Ship operator and manager Vroon asked Berg Propulsion to investigate the possibility of optimising the propulsion system on its container vessel, MV Indian Express. Advanced simulation tools were used to develop a new propeller geometry thorugh which a 22 per cent fuel saving overall could be achieved.

The ship was originally fitted with a controllable pitch propeller manufactured by ZF. The aim of the retrofit was to secure the sustainability benefits available through greater ship efficiency, ahead of the IMO’s Energy Efficiency Ship Index (EEXI) and Carbon Intensity Indicator (CII).

Also read: Berg Propulsion to centre marine propulsion manufacturing in Sweden

Defining the vessel’s operational profile

‘In close cooperation with the ship owner and ship operator, we analysed the vessel’s current and future operational needs and defined its operation profile,’explains David Sakandelidze, Berg Propulsion Business Manager – Energy and Efficiency. ‘Next, the performance of the original propeller blades was benchmarked against the vessel’s defined operation profile.’
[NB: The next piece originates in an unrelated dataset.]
{"formula": "orthorhombic CrV8", "sg": "#17", "xc": "ML-r2SCAN meta-GGA", "predicted band gap [eV]": 0.00}
{"formula": "orthorhombic Ag2GeS2Se (310) surface", "sg": "#36", "case": "from the bulk band edges", "xc": "ML-r²SCAN+rVV10", "ionization potential [eV]": 5.79}
{"formula": "hexagonal Sr2NO6H3", "sg": "#189", "xc": "ML-r²SCAN, quasi-harmonic to first order", "mean linear thermal expansion at 300 K by r2SCAN [10⁻⁶/K]": 23.3}
{"formula": "rhombohedral ordered GeTe0.75Se0.25", "sg": "#160", "case": "Se-on-Te antisite defect (Se(Te)), under the most favorable growth conditions for the defect", "xc": "ML-r²SCAN+rVV10 with HSE06 band edges", "remark": "further charges may be stable", "formation energy with Fermi level in mid gap [eV]": 0.09}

After developing the new propeller geometry, which modelling showed would achieve remarkably superior performance with regards to the new operation profile anticipated for the ship. In line with these findings, Berg Propulsion designed blades tailored for the operation, improving efficiency significantly, according to Sakandelidze.

He adds: ‘Efficiency gains are made for much of the time and, at 12 knots, the new blades achieve up to fifty per cent higher efficiency than the ones they replace.’

With performance improved at the speeds most commonly required during operations, Indian Express would achieve a 22 per cent fuel saving overall, as well as lower emissions that should go farther than the requirements of the IMO’s CII goals for 2026.